Case ID: me_46/html/0015-01.html
Source: Caselaw Access Project
Author: {"author": "Davis, J.", "license": "Public Domain", "url": "https://static.case.law/"}
Date Created: 2024-08-24T03:29:51.129683

White Mountain Bank versus Presbury West, and Patten & Hamlin, Trustees. Same versus West & Morse, & same Trustees. John M. Whipple versus West, Morse & Co., and same Trustees. Ebenezer Carleton, pet’r., versus White Mountain Bank. Same versus John M. Whipple.
    If one member of a firm, in purchasing property, so conducts himself as to lead the vendor to suppose that he is acting for the firm, he is thereby estopped, as against such vendor, from claiming that the sale was made to him alone.
    And. if the firm take the property so purchased and intermingle it with their own property of the same kind, and sell the whole together, giving no notice that one member of the firm owns any part thereof in severalty, the purchaser is liable to the firm only for the price. The member of the firm claiming exclusive title could not maintain an action in his own name alone for any part of the price; nor can his private creditors maintain a trustee process against such purchaser.
    The laws of New Hampshire prohibit a mortgager of personal property, under certain penalties, from selling the same without the consent in writing of the mortgagee, indorsed upon the mortgage, and entered in the margin of the record. A mortgagee gave such consent in writing, but it was not indorsed nor entered upon the record as the statute directs ; and the mortgager thereupon sold the property in this State. It was held, that whether such consent was sufficient to protect the mortgager from his liabilities under the statute or not, the mortgagee was thereby estopped, as against the purchaser, from setting up any claim of title.

========================================

--- Tasks ---
1) Does the text on the White Mountain Bank cases agree with each of these statements? Answer yes or no for each and quote the deciding words exactly.
(a) When a firm sells the intermingled property together without notice of one member's separate ownership, the purchaser owes the price to the firm only.
(b) Private creditors of the member claiming exclusive title can maintain a trustee process against that purchaser.
(c) The mortgagee's written consent was indorsed and entered upon the record in the way the statute directs.
2) According to the text on the White Mountain Bank cases, why can a member of a firm be estopped, as against the vendor, from claiming that a sale was made to him alone? Explain in one to three sentences.

--- Extracted data ---
========================================

DFT results

LDA run on BaSeS (Cmcm) finished: formation energy = -1.56 eV per atom
LDA run on AgAuSn₂ (P4/mmm) finished: formation energy = 0.02 eV per atom
HSE06 run on YTaGe (P4/nmm) finished: formation energy = -0.71 eV per atom
LDA run on Sr₃AlO (Pm3̄m) finished: formation energy = -1.43 eV per atom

Computed values

r²SCAN run on BeNb4NiSi2Ta4 (space group P4) finished: theoretical energy gap = 0.00 eV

{"compound": "rhombohedral Ta4Cr3C7", "space_group": "R3", "method": "PBEsol", "formation enthalpy [eV per atom]": -0.3}
{"compound": "Ca2Ir4InGe3", "space_group": "P-4m2", "method": "HSE06", "formation enthalpy [eV per atom]": -0.6}
{"compound": "tetragonal MgBePb2As4", "space_group": "I-4", "method": "r2SCAN", "formation enthalpy [eV per atom]": -0.2}
{"compound": "monoclinic MgBeSi2As2P2", "space_group": "C2", "method": "r2SCAN", "formation enthalpy [eV per atom]": -0.4}
{"compound": "tetragonal CaRh2GaSi", "space_group": "I4mm", "method": "HSE06", "remark": "doubtful: it includes the strain energy of another functional's geometry", "formation enthalpy [eV per atom]": -1.0}
{"compound": "rhombohedral La4Zn3Ga", "space_group": "R-3m", "method": "r2SCAN+SOC", "remark": "doubtful: it includes the strain energy of another functional's geometry", "formation enthalpy [eV per atom]": -0.4}
{"compound": "monoclinic Sc2Nb2Fe2SiGe3", "space_group": "Cm", "method": "r2SCAN", "formation enthalpy [eV per atom]": -0.5}
{"compound": "monoclinic CSi7", "space_group": "C2/m", "method": "r2SCAN", "remark": "doubtful: a label or description may not fit the structure that was computed", "formation enthalpy [eV per atom]": 0.9}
First-principles data

formula	symmetry	case	functional	remark	γ_surf [J/m2]
Sc2BiYS6(0001) surface	R3, rhombohedral	-	r2SCAN	-	0.48
Zn3Pt5(221) surface	Cmmm, orthorhombic	-	r2SCAN	-	1.54
Pd3Tl	Pm-3m	(111) surface	r2SCAN	-	1.02
Hf3GeB4	P-6m2	(10-12) surface	r2SCAN	-	2.59
ZnBeGaPN4	Pc	(110) surface	r2SCAN	may be polar	1.67
GdAl2	Fd-3m	(331) surface	r2SCAN	-	1.39
CaY3CuAu3GaSi3	P63/mmc	(0001) surface	r2SCAN	-	1.40
Bi3OTe3(12-31) surface	P63/m, hexagonal	-	r²SCAN+rVV10	-	0.40
Sr2BaGeO5(101) surface	I4/mcm, tetragonal	a different cut	r2SCAN	may be polar	1.24
ZnMg4S5(101) surface	P2/m, monoclinic	-	r²SCAN+rVV10	-	0.67
RuN2(110) surface	Pnnm, orthorhombic	-	r2SCAN	-	1.38
Sn2InTe2Br(101) surface	P21/m, monoclinic	-	r²SCAN+rVV10	-	0.31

Calculated properties

crystal	case	functional	remark	lg(r_net / s⁻¹) per site, competing pathways excluded, T = 150 °C	lg(r_net / s⁻¹) per site, competing pathways excluded, T = 250 °C	lg(r_net / s⁻¹) per site, competing pathways excluded, T = 350 °C
amorphous SiO2 with 4.1 OH per nm²	reaction O-H* + Ti(NMe2)4 → O-Ti(NMe2)3* + HNMe2 (Ti(NMe2)4 = tetrakis(dimethylamido)titanium) at a full inhibitor layer of acetic acid (bound by AcOH + OH* → C2H3O2* + H2O; 3.4 per nm²), 1.45 nm² cell, gas at 10 Pa	transition-state theory on HSE06-D3(BJ)//r²SCAN+rVV10	not checked against measurements; from a constrained structure, not a true saddle; one patch of a glass that a learned potential made; the slab has a lower form; with estimated vibrations	-11.9	-10.6	-9.7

First-principles data

Q: What does MACE-MPA-0 (machine-learned potential) give for Ba4 Ir1 Se6 in R-3c, rhombohedral?
A: The shear modulus (Hill average) is 11.92 GPa, the Young's modulus (Hill average) is 31.15 GPa, the elastic constant C11 is 45.29 GPa, the elastic constant C12 is 18.29 GPa, the elastic constant C13 is 14.73 GPa and the elastic constant C33 is 56.59 GPa.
rutile chromium dioxide by r²SCANh => lattice constant a 4.382 Å, lattice constant c 2.916 Å; vs expt.: a = 4.421 Å (rutile)
Ti5Ge3 (P63/mcm) by B3LYP => spin moment of Ti 0.00 μB
TiNiSb (F-43m) by rev-vdW-DF2 => energy of formation -0.49 eV/atom
Co2Na7O6 (C2/c) by PBE+U => theoretical band gap 0.00 eV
{"compound": "a-InGaZnO₄ at a low density of 5.24 g/cm³", "system": "O atom (bonded to 1 In, 1 Ga and 1 Zn at 1.81 to 2.08 Å), defect-free, quenched sample 4", "method": "r2SCAN", "remark": "such values missed their lab check; a learned potential made the glass", "quadrupole coupling C_Q of ¹⁷O [MHz]": 6.24, "field-gradient asymmetry η": 0.40}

Q: What does r²SCAN, harmonic give for ZnTi3N2 in P63/mmc?
A: The 1D u_rms(Zn) at 298 K (r2SCAN) is 0.107 Å.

Simulation summary

CHGNet 0.3.0 (machine-learned potential) run on CuNd2O4 (I4/mmm, no. 139) finished: volume = 13.9 Å³/atom [expt.: volume = 13.57 Å³/atom (293 K, diffraction)]
PBEsol run on Zr2HfSiO8 (I-4, no. 82) (remark: doubtful) finished: electron effective mass = 2.60 m_e
PBEsol run on Ni2PdPtGe4 (Pm, no. 6), +1% biaxial strain in the (001) plane finished: volume = 14.8 Å³/atom
r2SCAN run on GaCd2CuS4 (I-42m, no. 121) (remark: without LO-TO splitting) finished: highest zone-center phonon = 329 cm-1
MACE-MPA-0 (machine-learned potential) run on Fe2TiC (Fm-3m, no. 225) finished: lowest optical phonon at the zone centre (negative if imaginary) = -43.52 cm⁻¹
PET-OMAD-S (machine-learned potential) run on Ag2CuSb (Pmn21) (remark: without LO-TO splitting) finished: highest zone-center phonon = 168 cm-1
AM05 run on Nb6CN2 (P-3m1) (remark: doubtful: the average over energy may be far from the value at the Fermi level itself, and can even change the other way) finished: density of states within about 0.2 eV of the Fermi level = 0.431 states/eV per atom
PBEsol run on Sn4InCuAu2 (Pmn21, no. 31), at 1 GPa finished: longest distance from Sn to its first shell of neighbours = 3.497 Å, change in volume = -1.347 %
r2SCAN+rVV10 run on Ge2CO6 (C222, no. 21) finished: lowest optical phonon at the zone centre (negative if imaginary) = -189.2 cm⁻¹
LDA run on K2TaNbO6 (Fm-3m), at 2.5 GPa finished: lattice constant a = 7.889 Å, density = 6.062 g/cm³, mean distance to the nearest neighbour = 2.134 Å
vdW-DF-C09 run on LaKSiS4 (P21/m, no. 11), -1.2% biaxial strain in the (001) plane finished: calculated band gap = 2.26 eV
HSE06 run on cubic ZrO2 (Fm-3m, no. 225) finished: calculated band gap = 5.07 eV [expt.: band gap = 5.8 eV (cubic fluorite, indirect)]
PBEsol run on KLiTa2O6 (R3) finished: density = 6.792 g/cm³, mean distance to the nearest neighbour = 2.018 Å, lattice constant a = 5.543 Å, lattice constant c = 13.89 Å, mean distance from the K site to its 6 nearest neighbours = 2.697 Å
PBEsol run on Ru3Sb4 (C2/m, no. 12) finished: volume = 19.5 Å³/atom
LDA run on rock-salt NaI, -1.2% biaxial strain in the (001) plane finished: energy relative to the unstrained cell = 1.542 meV/atom, mean in-plane stress, positive in tension = -0.692 GPa
PBEsol run on ordered ZnGe0.5Si0.5N2 (P21, no. 4), -3% biaxial strain in the (001) plane finished: volume = 10.4 Å³/atom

DFT results

Within GGA-PBEsol, monoclinic Y8Co3IrPd2 (Pm, monoclinic) is found to have a DOS within ~0.4 eV of E_F of 0.602 states/eV per atom and a ΔH_mix relative to Y4Ir2Pd (R-3m) and Y4Co2Pd (R-3m) of 2.157 meV atom⁻¹.

Zn replacing Cu (8-fold site) in rhombohedral CuFeSb (R3m, rhombohedral) (1 in 8) was studied in r²SCAN, where its DOS within ~0.4 eV of E_F equals 0.439 states/eV per atom, its spin polarization around the Fermi energy equals -20.12 %, its net μ_spin per cell equals 22.3 μ_B and its maximum local spin moment equals 3.078 μ_B.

Simulation summary

| formula | space group | functional | estimated Stokes shift of the Eu²⁺ emission [eV] | estimated FWHM of the Eu²⁺ emission band at 300 K [meV] |
|---|---|---|---|---|
| NaLiCaI4 | P2/m | r2SCAN+U ΔSCF estimate (by force constants at a structure that a learned potential relaxed and DFT didn't) | 0.17 | 158 |
| BaBrCl | P4/nmm | an estimate of Eu²⁺'s light (r2SCAN+U ΔSCF and a learned potential's force constants) | 0.10 | 120 |
| strontium thioaluminate (SrAl2S4) | Cccm | an estimate of Eu²⁺'s light (r2SCAN+U ΔSCF and a learned potential's force constants) | 0.12 | 140 |
| MgSr2Br6 | P21/c | an estimate of Eu²⁺'s light (r2SCAN+U ΔSCF and a learned potential's force constants) | 0.16 | 153 |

A neutral N vacancy (next to 4 Ga) in GaAlN2 (P3m1) (32-atom cell, from the pure elements) was studied in DFT-PBE, where its E_f equals 3.29 eV.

========================================

--- Numbered answers ---
1)
(a) Yes: "the purchaser is liable to the firm only for the price"
(b) No: "nor can his private creditors maintain a trustee process against such purchaser"
(c) No: "it was not indorsed nor entered upon the record as the statute directs"

2) In purchasing the property, the member conducted himself in such a way as to lead the vendor to suppose that he was acting for the firm. Because of that conduct, he is estopped, as against that vendor, from claiming that he alone was the buyer.